Transportation to and from varies a lot, so I left it out of the above breakdown along with most incidental/one-time personal costs. But for those interested, in this particular case, I booked a direct train with Renfe from València Nord to Cordoba; the cost was 45,35€ ($48.08). All other standard day to day expenses are included to give an idea of how much basic living costs in the area are. Groceries will sometimes include personal care items (i.e., toothpaste, deodorant, etc.).
** I try to use Rakuten whenever it’s an option; why not take the money. It works with a browser add-on, and there is also a mobile app. Note from the Ratuken site, “Stores pay us a commission for sending our members to their websites, and we share it with you. It’s that simple!” If you haven’t signed up yet, and are interested, please consider using this referral link to help support me, and get a signup bonus. I use it regularly and recommend it, but take a look for yourself to decide if it’s right for you. When you sign up using the link, use it spending $, we each get $! The $ varies, I’ve recently seen at $40 and $30. They state “Offer may be modified or canceled anytime.” Payments are made by PayPal, or you can have a check sent to you.
*** Of course, the currency exchange varied during the stay, so for simplicity, I used a rate of 1 USD = 0,91€ for cash transactions. The accommodations and some daily purchases made on cards were entered at the converted cost charged.

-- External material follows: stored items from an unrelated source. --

Simulation summary

atomic O adsorbed on α-cristobalite SiO2(101) with 4.9 single silanols per nm², surface coverage 0.61 /nm² by r²SCAN+rVV10 (remark: this method missed its lab check; at best metastable, as a reacted form is lower in r2SCAN+rVV10; a bond of the surface opens) -> adsorption energy (negative if bound) -1.16 eV, energy of adsorption from half an isolated O2 molecule 1.67 eV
Crystal, Symmetry, Method, Remark, Energy of mixing from AgIn2 and NiIn2 in the I4/mcm structure [meV/atom]
NiAg3In8, "P422, No. 89", DFT (LDA), doubtful: it includes the strain energy of another functional's geometry, 18.50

| crystal | method | remark | 0 K thermochemical threshold energy [eV] |
|---|---|---|---|
| gas-phase dissociative electron attachment e⁻ + SnCl2(OMe) → SnCl2 + OCH3⁻ | B2GP-PLYP-D3(BJ)//ωB97X-D3(BJ) | not checked against measurements | -0.22 |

**** Since this is my living situation, I don’t go to top-rated restaurants or paid entry to tourist attractions too much. I do eat out a lot, but nothing too special; to some extent, it’s somewhat more cost-effective this way… at least that’s what I’m telling myself. I try to be cost-conscious, eating as a local would… maybe you could say like a broke college guy that is LOL! I try to note any differences to this above.